Spotted on Laura‘s blog. I won’t tag anyone, but if you fancy taking part, please do!
Last Book I Gave Up On:

Cat’s Eye by Margaret Atwood, about a month ago. Not the book’s fault; it wasn’t the right choice for the time. I’m not sure when it will be, though.
Last Book I Re-Read:

Beowulf, I guess, back in December. Though I read a new translation, by Maria Dahvana Headley, which suggests a feminist and racialized reading of the poem, in which Grendel is a mixed-race boy and his mother a bereaved warrior, not a swamp monster. Before that, it was Ballet Shoes.
Last Book I Bought:
Tender Is the Flesh by Agustina Bazterrica, a what-if about human meat farming that my colleague Freddie is obsessed with (and that’s in translation, and released by a small press!) However, I ordered it direct from the wholesaler (a privilege afforded booksellers) on Wednesday and it’s not here yet, which is a bit disappointing; they can normally swing two-day delivery.
Last Book I Said I Read But Didn’t:

Hmmmmm. I tend not to lie about this, but I’m sure I said I’d read The Portrait of Dorian Gray when I hadn’t yet. (I have now. It’s all right.
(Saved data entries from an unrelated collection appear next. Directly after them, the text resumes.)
First-principles data

We ran hybrid DFT (HSE06) on L12 zirconium trialuminide (under an applied pressure of 6 GPa) and found that its lowest optical phonon at the zone centre (negative if imaginary) is 236.9 cm⁻¹.
When NbMoGe2Si2 in Amm2 is calculated with SevenNet-l3i5 (machine-learned potential), the shear modulus (Hill average) is 84.49 GPa, the Young's modulus (Hill average) is 218.9 GPa, the Poisson's ratio (Hill average) is 0.295, the longitudinal speed of sound in a polycrystal is 6.337 km/s, the transverse speed of sound in a polycrystal is 3.416 km/s and the elastic Debye temperature is 461.2 K.
We ran optB88-vdW on Al6PdSc2 in P-3m1 (at the lattice parameters of Y2PdAl6) and found that its density of states within about 0.2 eV of the Fermi level is 0.522 states/eV per atom.
We ran Tersoff (force field) on Si7Ge9 in P3m1 (+1.6% uniaxial strain along [0001]) and found that its energy relative to the unstrained cell is 2.721 meV/atom and its uniaxial stress, positive in tension is 2.533 GPa.
We ran hybrid DFT (HSE06) on Mn2N in P63/mmc and found that its theoretical band gap is 0.0 eV.
We ran DFT (r2SCAN) on orthorhombic tantalum(V) nitride ((010) plane strained biaxially by +1.5%) and found that its lowest optical phonon at the zone centre (negative if imaginary) is 82.20 cm⁻¹, its mean lattice thermal conductivity at 300 K is 10.29 W/(m K) and its mean lattice thermal conductivity at 300 K with a single isotope of each element is 10.29 W/(m K).
When D019 InNi3 ((11-20) plane strained biaxially by +4.5%) is calculated with hybrid DFT (HSE06) (remark: doubtful; without LO-TO splitting), the highest zone-center phonon is 252 cm-1.
We ran SevenNet-0 (machine-learned potential) on P2ScTi in P4/mmm and found that its shear modulus (Hill average) is 48.82 GPa, its Young's modulus (Hill average) is 128.6 GPa, its elastic constant C11 is 190.7 GPa, its elastic constant C12 is 134.1 GPa, its elastic constant C13 is 46.94 GPa and its elastic constant C33 is 225.0 GPa.
We ran DFT (LDA) on BiInS3 in C2/m and found that its volume is 24 Å³/atom.
When BeMg4SSe4 in R3m is calculated with DFT-PBEsol, the hole mass (harmonic mean over directions) is 0.615 m_e.
We ran DFT-PBEsol on antifluorite Li2Te in Fm-3m (-1.5% biaxial strain in the (001) plane, other dimensions held) and found that its lowest optical phonon at the zone centre (negative if imaginary) is 272.6 cm⁻¹, its mean electronic relative permittivity is 5.114, its long-wavelength refractive index (mean over directions) is 2.261 and its birefringence (extraordinary less ordinary index) is 0.007.
When HfNbV4 in F-43m is calculated with hybrid DFT (HSE06), the theoretical band gap is 0.0 eV.
We ran HISS on Ca4ZnO5 in I4 (+3.6% shear strain between [001] and [110]) and found that its theoretical band gap is 5.8 eV.
When CuAl2-type NiTa2 ((001) plane strained biaxially by +1.5%) is calculated with PET-MAD-S 1.6 (machine-learned potential), the lowest optical phonon at the zone centre (negative if imaginary) is 102.3 cm⁻¹.
In experiments on CePdSb (phase not stated), the saturation moment per atom is 0.4 μB. When CePdSb in P63/mmc is calculated with hybrid DFT (HSE06), the magnetic moment is 0.3 μB/atom.
When GaIr2Sc in Fm-3m is calculated with DFT-PBEsol, the density of states within about 0.2 eV of the Fermi level is 0.102 states/eV per atom.
When MgCd7O8 in P3m1 is calculated with GW (G₀W₀@r²SCAN), the theoretical band gap is 0.7 eV.
We ran DFT-PBEsol on BiLaNa2S3Te in Pm (+1% uniaxial strain parallel to [001]) and found that its theoretical smallest direct gap is 2.004 eV.
When NaRhTe2 in P-3m1 is calculated with DFT-PBEsol (remark: doubtful: the gap is so narrow that the bands may be crossed or inverted), the theoretical smallest direct gap is 0.429 eV.
We ran DFT (r2SCAN) on KHBr2 in R-3m and found that its hole mass (harmonic mean over directions) is 1.522 m_e.
When SSb2SeTe in P2/m is calculated with DFT (LDA) (remark: without LO-TO splitting), the highest zone-center phonon is 213 cm-1.
We ran DFT (r2SCAN) on Na3S2Se2Ta in Fmm2 and found that its volume is 25 Å³/atom.
When CoCs2Pd2S4 in Fmmm is calculated with DFT-PBEsol, the magnetic moment is 0.1 μB/atom.
When cadmium diarsenide (CdAs2) in I4_122 ((110) plane strained biaxially by -1.5%) is calculated with DFT (r2SCAN), the lowest optical phonon at the zone centre (negative if imaginary) is 50.04 cm⁻¹.
We ran DFT-PBEsol on YSc2GaO in P4/mmm and found that its resistivity times mean free path, ρλ (in the basal plane) is 13.53 10⁻¹⁶ Ω m², its resistivity times mean free path, ρλ (along c) is 13.07 10⁻¹⁶ Ω m², its Poisson's ratio (Hill average) is 0.254, its longitudinal speed of sound in a polycrystal is 6.083 km/s, its transverse speed of sound in a polycrystal is 3.492 km/s and its elastic Debye temperature is 446.0 K.
When HfSbSc in P4/nmm is calculated with DFT (r2SCAN), the density of states within about 0.2 eV of the Fermi level is 0.769 states/eV per atom, the Drude plasma energy (mean over directions) is 3.407 eV, the Drude plasma energy (in the basal plane) is 3.899 eV, the Drude plasma energy (along c) is 2.102 eV, the resistivity times mean free path, ρλ (mean over directions) is 15.77 10⁻¹⁶ Ω m² and the resistivity times mean free path, ρλ (in the basal plane) is 12.21 10⁻¹⁶ Ω m².
We ran PET-OMAD-S (machine-learned potential) on Si3Sn in P-3m1 and found that its volume is 23 Å³/atom.
We ran DFT (r2SCAN) on CGe3Si2Sn2 in Amm2 (-4.5% uniaxial strain parallel to [001]) and found that its longest distance from Ge to its first shell of neighbours is 2.574 Å and its mean transverse strain is 1.470 %.
When Hf2N3Na in P-3m1 ((0001) plane strained biaxially by -0.5%) is calculated with hybrid DFT (HSE06), the lowest optical phonon at the zone centre (negative if imaginary) is 71.36 cm⁻¹.
When AgIrSn4 in P4/mmm is calculated with PET-OMat-S (machine-learned potential), the elastic constant C44 is 13.61 GPa, the Poisson's ratio (Hill average) is 0.392, the longitudinal speed of sound in a polycrystal is 3.044 km/s, the transverse speed of sound in a polycrystal is 1.281 km/s and the elastic Debye temperature is 149.3 K.
When AsHfNi in P6_3/mmc is calculated with DFT (r2SCAN), the bulk modulus is 171 GPa.
We ran HSE12 on Cu4As in I4/m and found that its density of states within about 0.2 eV of the Fermi level is 0.228 states/eV per atom.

Not sure why it’s so many people’s favourite book, though.)
Last Book I Wrote In The Margins Of:

The Female Quixote by Charlotte Lennox, a 1752 satire on French romances but also on societal behaviour of Lennox’s day. I’ll be writing more about it very soon so I won’t elaborate, except to say that it’s both funnier (to my mind) and shorter than the original Quixote, and fascinating in its portrayal of how women claim power.
Last Book That I Had Signed:

Nothing for the past twelve months, at least… The last one must have been a copy of Graham Swift’s Here We Are, because I went to the celebratory dinner with his publishers. It’s a perfectly nice book, though not his best.
Last Book I Lost:

Signs For Lost Children, apparently. I had cause to look for it the other day, and I couldn’t find it in any of the bookshelves in the sitting room, under the stairs, or in my bedroom. I suppose there’s an outside chance it’s in my housemate’s bedroom bookshelf, but I don’t remember lending it to him. I don’t know where it can have gone.
Last Book I Had To Replace:

I could say any number of things here, because I left a number of books at home in Virginia (including all my Woolf, all my Joyce, Larkin, etc.) and I’m pretty sure my parents got rid of them all when they repurposed my room last year. So I’ll be buying replacement copies forever at this rate. Most recently, a damaged copy of Jonathan Strange and Mr Norrell became available at work on Friday, and I laid claim to it. My dad and I read the hardback out loud over the course of a winter, years and years ago.
Last Book I Argued Over:

Wouldn’t call it an argument exactly, but my housemate Joe finished A Little Life recently and we had a good, spirited conversation about whether it constitutes exploitation and where it sits generically.
Last Book You Couldn’t Find:

I have been trying to get hold of this edition of Barnaby Rudge, entirely because I want to read it and particularly like this cover, for YEARS, and it is out of print—the Penguin English Library clearly having decided, after their first year, that it wasn’t selling as well as some of the other Dickens novels—and there are no secondhand copies currently available online. It’s just vanished into thin air, it would seem.